Capitalist Ecological Modernization and the Western Left

In 2007, ecomodernists Michael Shellenberger and Ted Nordhaus, who in 2004 published the essay “The Death of Environmentalism,” brought out their book Breakthrough: From the Death of Environmentalism to the Politics of Possibility, launching at the same time the Breakthrough Institute, a procorporate, procapitalist, ecomodernist, and anti-environmentalist think tank. Constituting an attempt to bring ecomodernism into the limelight, the Breakthrough Institute stands for a program of supposedly solving ecological problems via market-based technology, subsidized by the capitalist state, while keeping existing social relations intact. This approach is anti-environmentalist in the sense of rejecting the environmental movement and promoting the myth of the greening of capitalism. In 2015, the Breakthrough Institute initiated An Ecomodernist Manifesto: From the Death of Environmentalism to the Birth of Ecomodernism, which argued that the only solution to environmental challenges was “accelerated decoupling” of the economy from the environment by more intensive forms of production requiring “accelerated technological progress.” Although arguing that their approach could not be reduced to the system of capital accumulation or free market conservatism, it went against any changes in existing social relations. The best answer to climate change, the Ecomodernist Manifesto affirmed, was nuclear power, billed as “the only present-day zero-carbon technology with the demonstrated ability to meet most, if not all, of the energy demands of a modern economy.”

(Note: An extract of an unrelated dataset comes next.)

a-La14Sr9.5Hf8.3Nb6O62.2 / ML-r2SCAN+rVV10 (remark: a learned potential made the glass) / avg. bond length: 2.35 angstrom
Ti3MoGa2C2 [P3m1] / ML-r2SCAN meta-GGA / imaginary part of the dielectric constant due to interband transitions at 0.5 eV: 44
rhombohedral Al7Cu2Zr3 [#166] / ML-r2SCAN meta-GGA / C11: 244 GPa
tetragonal Pt3GaP [#99] / ML-r2SCAN meta-GGA / visible light transmission (VLT) through a 10 nm film: 22 %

In its many accounts of ecomodernism, the Breakthrough Institute presents capitalism as the only pathway to a green solution. In his book Green Delusions (1992), attacking radical environmentalism and ecosocialism, Breakthrough senior fellow Martin Lewis advocated a mechanistic “Promethean environmentalism,” which he identified with the human-exemptionalist, “technocratic” approach of Simon in The Ultimate Resource. Breakthrough senior fellow Patrick Brown has argued against all logic and evidence that “climate adaptation has been a resounding success in the modern era of rapid capitalistic economic growth.” According to Brown there is “no coherent trend in global floods” or global droughts or global wildfires. The “carbon budget” has not been “breached.” He flatly denies the criticism that capitalism is changing the climate “much faster than we are adapting to it.” Breakthrough Institute senior fellows Nordhaus and Alex Smith, writing for the “democratic socialist” journal Jacobin, argue that corporate-style agribusiness is the most efficient way in which to address agriculture ecologically, and is the model for a decoupling ecomodernism.

Ecomodernist strategy is often presented as “progressive” and has increasingly been openly celebrated by liberal and social democratic thinkers as “Promethean” in the hyperindustrialist sense. Here “Prometheanism” as a propagandistic Cold War term introduced to characterize Marxism as a form of instrumentalism and extreme productivism, and, thus, antihumanist—and then later adopted by first-stage ecosocialists to criticize Marx as anti-environmentalist—has been turned into a badge of honor in social democratic circles. Thus, so-called “democratic socialist” ecomodernists Matt Huber and Leigh Phillips, writing for Jacobin, proudly present themselves as belonging to a long tradition of mechanistic “‘Promethean’ Marxists.” Consistent with the hegemonic notion that the ecological problem is manageable without fundamental changes in social relations, they reject Marx’s metabolic rift theory. Following Simon’s human exemptionalism, Huber and Phillips insist that the only truly “insuperable limits” to economic expansion are “the laws of logic and physics.” In Phillip’s words, mimicking Simon’s anti-environmental human exemptionalism, which he praises, “you can have infinite [economic] growth in a finite planet.” He goes on: “The Socialist…must defend economic growth, productivism, [hyperindustrial] Prometheanism.” The planet we are told has a carrying capacity that can support “282 billion” people—or more. “Energy is freedom. Growth is freedom.” The goal of society is “more stuff.”

Economic expansion, in this view, comes first, humanity and the planet last. The ecological program of such thinkers, ostensibly on the left, does not differ materially from that of the neoliberals of the Breakthrough Institute, with whom they are closely aligned.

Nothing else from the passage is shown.